The mean absolute error of the official tropical cyclone (TC) intensity forecasts from the National Hurricane Center (NHC) and the Joint Typhoon Warning Center (JTWC) shows limited evidence of improvement over the past two decades. This result has sometimes erroneously been used to conclude that little or no progress has been made in the TC intensity guidance models. This article documents statistically significant improvements in operational TC intensity guidance over the past 24 years (1989–2012) in four tropical cyclone basins (Atlantic, eastern North Pacific, western North Pacific, and Southern Hemisphere). Errors from the best available model have decreased at 1%–2% yr−1 at 24–72 h, with faster improvement rates at 96 and 120 h.
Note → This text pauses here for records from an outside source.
Calculated properties

Crystal	Space group	Method	Result
Ru2FeYLa2Si6	No. 5	r2SCAN meta-GGA	theoretical density 5.968 g cm⁻³; mean nearest-neighbor separation 2.519 Å; unit-cell edge length a 7.031 Å; b lattice parameter 11.94 Å; length of lattice vector c 5.726 Å; β (conventional cell) 113.3 degrees
ZrScSiGeAs2	No. 25	r2SCAN meta-GGA	theoretical density 5.734 g cm⁻³; mean nearest-neighbor separation 2.685 Å; average distance from Ge to its 8 nearest neighbors 2.753 Å; average distance from Si to its 8 nearest neighbors 2.753 Å
Ga4P3N	No. 160	r2SCAN meta-GGA	theoretical density 4.455 g cm⁻³; mean nearest-neighbor separation 2.204 Å; unit-cell edge length a 3.706 Å; length of lattice vector c 36.27 Å; mean bond length between the N site and its 4 nearest neighbours 2.141 Å
Ga5InBSb7	No. 160	r2SCAN meta-GGA	theoretical density 5.584 g cm⁻³; mean nearest-neighbor separation 2.590 Å; unit-cell edge length a 4.294 Å; length of lattice vector c 74.10 Å; average Sb-site bond length (first coordination sphere) 2.638 Å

Calculated properties

Within transition-state theory on r2SCAN+rVV10, the reaction Mo(C6H6)2 → Mo(C6H6)* + C6H6 at a full inhibitor layer of aniline (bound by aniline + OH* → C6H6N* + H2O; 4.5 per nm²) on amorphous Al2O3 film surface with an areal OH density of 7.2/nm² (1.11 nm² cell, gas at 10 Pa) (remark: not checked against measurements; a structure isn't fully relaxed; a surface atom is drawn up, over an unknown barrier; from a constrained structure, not a true saddle; one patch of a glass that a learned potential made; the final products' energy is unknown; the slab has a lower form; with estimated vibrations) is found to have a log10(net TOF / s⁻¹) at 150 °C, without competing reactions of -107.6, a log10(net TOF / s⁻¹) at 250 °C, without competing reactions of -86.9 and a log10(net TOF / s⁻¹) at 350 °C, without competing reactions of -72.8.
Within transition-state theory on rev-vdW-DF2//r2SCAN+rVV10, the reaction HfCp2Me2 → Hf(C5H5)2Me* + Me* (HfCp2Me2 = bis(cyclopentadienyl)dimethylhafnium) at a full inhibitor layer of (dimethylamino)trimethylsilane (bound by SiMe3(NMe2) → SiC5H14N* + ½ H2; 2.0 per nm²), less one molecule per cell, on clean W(110) (1.48 nm² cell, gas at 10 Pa) (remark: not checked against measurements; the product can fall back, so it assumes a further step that takes 1 s; with estimated vibrations) is found to have a log10(net TOF / s⁻¹) at 150 °C, without competing reactions of 4.1, a log10(net TOF / s⁻¹) at 250 °C, without competing reactions of 3.2 and a log10(net TOF / s⁻¹) at 350 °C, without competing reactions of 0.1.
Within HISS, substitutional F at the O site in a-InGaZnO with In:Ga:Zn = 1:2:1 (at an O site originally bonded to Ga at 1.85 Å, Zn at 1.94 Å, In at 2.27 Å) (remark: a learned potential made the glass; not checked against measurements; one site in one model) is found to have a reaction energy for filling the oxygen vacancy with ½F2 (charge state 0 → +1, Fermi level at the CBM, negative if favorable) of -4.38 eV and a reaction energy for filling the oxygen vacancy with ½F2 (charge state +2 → +1, Fermi level at the CBM, negative if favorable) of -6.15 eV.
the gas-phase dissociation SnEtCl3 → SnEtCl2 + Cl was studied in ωB97M-V//ωB97X-D3(BJ) (remark: not checked against measurements), where its 0 K bond dissociation energy equals 3.75 eV.
Within harmonic transition-state theory on r2SCAN+rVV10//rev-vdW-DF2, the reaction Al(CH3CH(CH2)CH3)2* + NiCl2* → Al(CH3CH(CH2)CH3)2Cl* + NiCl* on Al/Ni-terminated NiAl(110) (remark: the same calculation in rev-vdW-DF2 missed its lab check on barriers; the saddle has no imaginary mode on a rigid slab) is found to have a base-10 logarithm of the per-site forward rate constant in s⁻¹ at 200 °C and unit coverages of 8.2, a base-10 logarithm of the per-site forward rate constant in s⁻¹ at 300 °C and unit coverages of 8.9, a base-10 logarithm of the per-site forward rate constant in s⁻¹ at 400 °C and unit coverages of 9.4 and a log10 of the reverse reaction rate per site in s⁻¹ at unit coverages and 300 °C of 10.1.
Within harmonic transition-state theory on optB88-vdW//rev-vdW-DF2, the reaction Ir(MeCp)(cod)* + O* → Ir(cyclo[C(CH2)CHCHCHCH])(cod)* + OH* on Ir(211) (cod: 1,5-cyclooctadiene) (remark: the same calculation in rev-vdW-DF2 missed its lab check on barriers) is found to have a base-10 logarithm of the per-site forward rate constant in s⁻¹ at 200 °C and unit coverages of -2.9, a base-10 logarithm of the per-site forward rate constant in s⁻¹ at 300 °C and unit coverages of -0.2, a base-10 logarithm of the per-site forward rate constant in s⁻¹ at 400 °C and unit coverages of 1.7 and a log10 of the reverse reaction rate per site in s⁻¹ at unit coverages and 300 °C of -5.3.
Within DD-RSH-CAM, interstitial Ta in HfZrO4 (Cmmm) (remark: a lower state may be missing; spin-orbit coupling matters here, and is left out; less sure for a partly filled d or f shell; a charge may not be stable; this method missed its lab check) is found to have a donor level (+/0) above Ev of 5.18 eV and a donor level (+/0) below Ec of 1.27 eV.
An O atom (bonded to 1 In, 2 Ga and 1 Zn at 1.90 to 2.29 Å) in amorphous In-Ga-Zn-O (In:Ga:Zn = 3:2:1) (defect-free, quenched sample 1) was studied in HSE06 on r2SCAN geometries (remark: such values missed their lab check; a learned potential made the glass), where its ¹⁷O quadrupole coupling constant (C_Q) equals 3.09 MHz.
the reaction Ti(CH3CH(CH3)O)4(g) + 2 Al(N(CH3)2)3(g) → TiAl2(s) + 4 CH3CHCH2(g) + 2 CH3NCH2(g) + 4 HCN(g) + 4 CO(g) + 13 H2(g) was studied in rev-vdW-DF2 (remark: this method missed its lab check, putting depositions too far uphill), where its reaction energy from total electronic energies equals 25.89 eV, its free energy of reaction, ΔGr, at 200 °C and a partial pressure of 1 bar for each gas equals 5.79 eV, its free energy of reaction, ΔGr, at 300 °C and a partial pressure of 1 bar for each gas equals 2.37 eV and its free energy of reaction, ΔGr, at 400 °C and a partial pressure of 1 bar for each gas equals -1.06 eV.
Within ωB97M-V//ωB97X-D3(BJ), the gas-phase bond fission of SiFCl2I yielding SiCl2I + F (remark: not checked against measurements) is found to have a 0 K bond dissociation energy of 6.48 eV.
Within r2SCAN+rVV10//rev-vdW-DF2, the reaction CH2NH2* → CH2NH* + H* on Al-terminated θ-CuAl2(001) (remark: the same calculation in rev-vdW-DF2 missed its lab check) is found to have a forward activation barrier from the adsorbed reactant of 0.95 eV.
the surface reaction cyclo[CH(SiH2)CHCHCHCH](ads) → Cp(ads) + SiH2(ads) on Si-terminated hexagonal MoSi2(10-11) was studied in rev-vdW-DF2 (remark: not checked against measurements), where its reaction energy at infinite separation of the adsorbed species equals 0.37 eV.
Within r²SCAN, an O atom (bonded to 3 Ga; 3.39 Å from the defect) at an O vacancy holding one H (charge -1; as H on metal; the missing O was bonded to 4 Ga; nearest metals Ga at 1.2 Å, Ga at 1.5 Å, Ga at 3.2 Å, Ga at 3.4 Å and Ga at 3.4 Å) in a-Ga2O3 (remark: not checked against measurements; a learned potential made the glass; metals trap two of the electrons, and in HSE06 such forms are almost never as stable as charge +1; without the cell's charged background, about 0.2 eV higher per unit of positive charge; with the core hole its sign may differ) is found to have an initial-state ΔBE(O 1s) vs. the O mean in the defect-free film of 0.26 eV and an initial-state O 1s core-level shift (CLS) from the same atom's binding energy in the pristine structure of -0.04 eV.
The reaction AlMe3 → AlMe2* + Me* (AlMe3 = trimethylaluminium) on clean Mo(110) (1.12 nm² cell) was studied in rev-vdW-DF2//r2SCAN+rVV10 (remark: r2SCAN+rVV10 missed its lab check on barriers; a lower path may exist), where its apparent barrier (transition state vs. separated reactants) equals -1.79 eV.
Si-Ge bond breaking by OH⁻(aq) in SiGe modeled as a Si(SiH3)2(OH)-GeH3 cluster (3 further explicit waters, etchant at 1 mol/L, direct path with no adduct) was studied in ωB97M-V/SMD//B3LYP-D4 (remark: this method missed its lab check; ωB97M-V's barriers for Ge and SiGe are far above those from measured etch rates), where its Gibbs free energy barrier at 25 °C (largest rise from the reactants or any preceding minimum) equals 56.5 kJ mol⁻¹, its log10 of the reaction rate per bond in 1/s from the Eyring equation at 25 °C with 1 M etchant equals 2.9 and its per-bond log_10(k_TST/L mol⁻¹ s⁻¹) at 25 °C in the dilute limit equals 5.9.
Within r2SCAN+rVV10, Cs (single atom) / free-standing pristine 1L 1H-MoTe2 (at the transition state for passing through) is found to have an out-of-plane distance from the center plane of the sheet of 1.15 Å, a QB(Cs) of 0.54 e, a Hirshfeld atomic spin moment, Cs of 0.03 μB, a total spin moment of the cell of 1 μB, a minimum Cs–Mo distance of 2.75 Å and a minimum Cs–Te distance of 2.90 Å.
An O atom (bonded to 2 In, 1 Ga and 1 Zn; 3.04 Å from the defect) at interstitial H (charge -1; as a hydroxyl; nearest metals Zn at 2.4 Å, Ga at 2.4 Å, Ga at 2.5 Å, In at 2.7 Å and Zn at 2.7 Å) in amorphous InGaZnO4 generated with a cooling rate of 270 K/ps was studied in r²SCAN (remark: not checked against measurements; a learned potential made the glass; the structure isn't a minimum in HSE06; it may ionize in a larger cell; metals trap two of the electrons, and in HSE06 such forms are almost never as stable as charge +1; without the cell's charged background, about 0.2 eV higher per unit of positive charge; with the core hole its sign may differ), where its initial-state ΔBE(O 1s) vs. the O mean in the defect-free film equals -0.27 eV and its initial-state O 1s core-level shift (CLS) from the same atom's binding energy in the pristine structure equals -0.03 eV.
Within optB88-vdW//rev-vdW-DF2, TiCl3 adsorbed on Si-terminated C49-TiSi2(021) (axes a < c < b) (remark: the same calculation in rev-vdW-DF2 missed its lab check; the surface itself rearranges) is found to have an E_ads (negative if bound) of -2.48 eV and a reaction energy of formation from solid titanium, gaseous HCl and gaseous H2 of -5.39 eV.
the reaction Ru(Me-amd)2* + H* → Ru(Me-amd)* + HMe-amd* on Ru(0001) (HMe-amd: N,N'-dimethylacetamidine, Me-amd: N,N'-dimethylacetamidinate) was studied in r2SCAN+rVV10//rev-vdW-DF2 (remark: this method puts whole depositions too far uphill), where its reaction energy at infinite separation of the adsorbed species equals 0.44 eV.
Within r2SCAN ΔSCF, Si-site Ga next to H at an interstitial site (Ga_{Si}–H_{i}) in zinc-blende Si0.5Ge0.5 (an ordered alloy, charge 0, atom: Ge with 1 H at 1.58 Å and 3 Si at 2.38 Å, 1.6 Å from the defect) (remark: such values missed their lab check; one k-point can split like atoms by about 0.3 eV) is found to have a change in germanium 2p binding energy from its perfect-crystal value of 0.39 eV, an initial-state Ge 2p binding-energy shift with respect to the pristine crystal of 0.35 eV and a screening contribution to the Ge 2p binding-energy shift with respect to the pristine crystal of 0.04 eV.
Within r2SCAN+rVV10//rev-vdW-DF2, an adlayer of atomic B on Co(0001) (0.85 nm² cell) (remark: not checked against measurements; the surface itself rearranges; its magnetic state may differ from rev-vdW-DF2's) is found to have an E_f per adsorbate at 23.5 nm⁻² (average, referenced to BH3(g) and H2(g)) of -1.05 eV.
Zn-site Ru (Ru_{Zn}) in wurtzite ZnO (P63mc, #186) (in its lowest form at each charge) was studied in DD-r2SCAN (remark: not checked against measurements), where its lowest principal elastic dipole moment at charge +2 and EF = Ev (positive sign: defect expands the lattice) equals 5.7 eV, its second-largest principal value of the elastic dipole tensor Pij at q = +2 with the Fermi level at the valence band edge (positive sign for expansion) equals 11.6 eV and its P_max(q = +2, EF = E_VBM), largest eigenvalue of the elastic dipole tensor (positive = expansion) equals 11.6 eV.
polar Pca2₁ HfO2 containing Dy on 6.25% of cation sites together with compensating O-site vacancies on 1.56% of O sites (stress-free, one quasi-random Hf30Dy2O63 cell, single domain, axis 1 the long one and 3 along the polarization as counted from fluorite) was studied in LDA (remark: not checked against measurements), where its stiffness coefficient C11 equals 406 GPa, its stiffness coefficient C22 equals 398 GPa, its stiffness coefficient C33 equals 389 GPa, its stiffness coefficient C23 equals 136 GPa, its stiffness coefficient C13 equals 134 GPa and its stiffness coefficient C12 equals 167 GPa.
C on Sb's site in AlSb (F-43m) (charge -1, no free-carrier scattering, 1e20 defects/cm³) was studied in r2SCAN + T-matrix and Boltzmann transport (remark: this method missed its lab check on dopants that give free carriers), where its mean phonon-defect scattering rate at 0.5 THz (mass perturbation only) equals 0.051 ns⁻¹, its mean phonon-defect scattering rate at 1 THz (mass perturbation only) equals 0.81 ns⁻¹, its mean phonon-defect scattering rate at 1.5 THz (mass perturbation only) equals 4.7 ns⁻¹, its mean phonon-defect scattering rate at 2 THz (mass perturbation only) equals 18 ns⁻¹ and its mean phonon-defect scattering rate at 3 THz (mass perturbation only) equals 78 ns⁻¹.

Although these rates are only about one-third to one-half of the rates of reduction of the track forecast models, most are statistically significant at the 95% level. These error reductions resulted from improvements in statistical–dynamical intensity models and consensus techniques that combine information from statistical–dynamical and dynamical models. The reason that the official NHC and JTWC intensity forecast errors have decreased slower than the guidance errors is because in the first half of the analyzed period, their subjective forecasts were more accurate than any of the available guidance. It is only in the last decade that the objective intensity guidance has become accurate enough to influence the NHC and JTWC forecast errors.